▸ **Problems to solve**:
A. According to the SCST performance post below, which two IO schedulers were used on the target during the tests?
B. Explain why the writer of the SCST performance post does not consider the tests a real performance comparison.

▸ **Study text**:
Hi All,
As part of 1.0.1 release preparations I made some performance tests to
make sure there are no performance regressions in SCST overall and
iSCSI-SCST particularly. Results were quite interesting, so I decided to
publish them together with the corresponding numbers for IET and STGT
iSCSI targets. This isn't a real performance comparison, it includes
only few chosen tests, because I don't have time for a complete
comparison. But I hope somebody will take up what I did and make it
complete.
Setup:
Target: HT 2.4GHz Xeon, x86_32, 2GB of memory limited to 256MB by kernel
command line to have less test data footprint, 75GB 15K RPM SCSI disk as
backstorage, dual port 1Gbps E1000 Intel network card, 2.6.29 kernel.
Initiator: 1.7GHz Xeon, x86_32, 1GB of memory limited to 256MB by kernel
command line to have less test data footprint, dual port 1Gbps E1000
Intel network card, 2.6.27 kernel, open-iscsi 2.0-870-rc3.
The target exported a 5GB file on XFS for FILEIO and 5GB partition for
BLOCKIO.
All the tests were ran 3 times and average written. All the values are
in MB/s. The tests were ran with CFQ and deadline IO schedulers on the
target. All other parameters on both target and initiator were default.

▸ **Dataset section**:
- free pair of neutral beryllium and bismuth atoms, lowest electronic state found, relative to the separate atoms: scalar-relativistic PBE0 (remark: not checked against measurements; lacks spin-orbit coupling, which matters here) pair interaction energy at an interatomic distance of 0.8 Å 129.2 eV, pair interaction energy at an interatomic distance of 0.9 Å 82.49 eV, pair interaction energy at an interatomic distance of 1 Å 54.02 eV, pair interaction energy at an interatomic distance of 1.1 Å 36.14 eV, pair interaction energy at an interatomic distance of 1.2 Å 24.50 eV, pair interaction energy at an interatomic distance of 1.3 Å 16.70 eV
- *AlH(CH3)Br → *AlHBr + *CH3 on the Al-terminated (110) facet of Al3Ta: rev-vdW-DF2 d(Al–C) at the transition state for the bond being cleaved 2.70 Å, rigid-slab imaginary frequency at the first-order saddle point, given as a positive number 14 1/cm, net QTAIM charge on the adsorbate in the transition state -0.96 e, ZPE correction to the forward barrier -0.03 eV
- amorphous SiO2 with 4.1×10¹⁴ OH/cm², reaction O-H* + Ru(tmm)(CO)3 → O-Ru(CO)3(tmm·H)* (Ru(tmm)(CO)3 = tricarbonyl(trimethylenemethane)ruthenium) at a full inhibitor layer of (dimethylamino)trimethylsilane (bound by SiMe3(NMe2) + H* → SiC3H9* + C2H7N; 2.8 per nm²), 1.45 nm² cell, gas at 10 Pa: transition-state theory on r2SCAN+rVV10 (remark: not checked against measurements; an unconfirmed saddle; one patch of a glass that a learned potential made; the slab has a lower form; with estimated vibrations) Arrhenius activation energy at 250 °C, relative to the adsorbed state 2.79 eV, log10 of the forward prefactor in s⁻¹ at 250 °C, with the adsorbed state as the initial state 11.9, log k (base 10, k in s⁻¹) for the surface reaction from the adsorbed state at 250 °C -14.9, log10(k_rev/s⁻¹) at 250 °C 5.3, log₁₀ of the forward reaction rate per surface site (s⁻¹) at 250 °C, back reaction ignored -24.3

▸ **Task responses**:
A. CFQ and deadline.

B. Only a few chosen tests are included, because the writer does not have time for a complete comparison.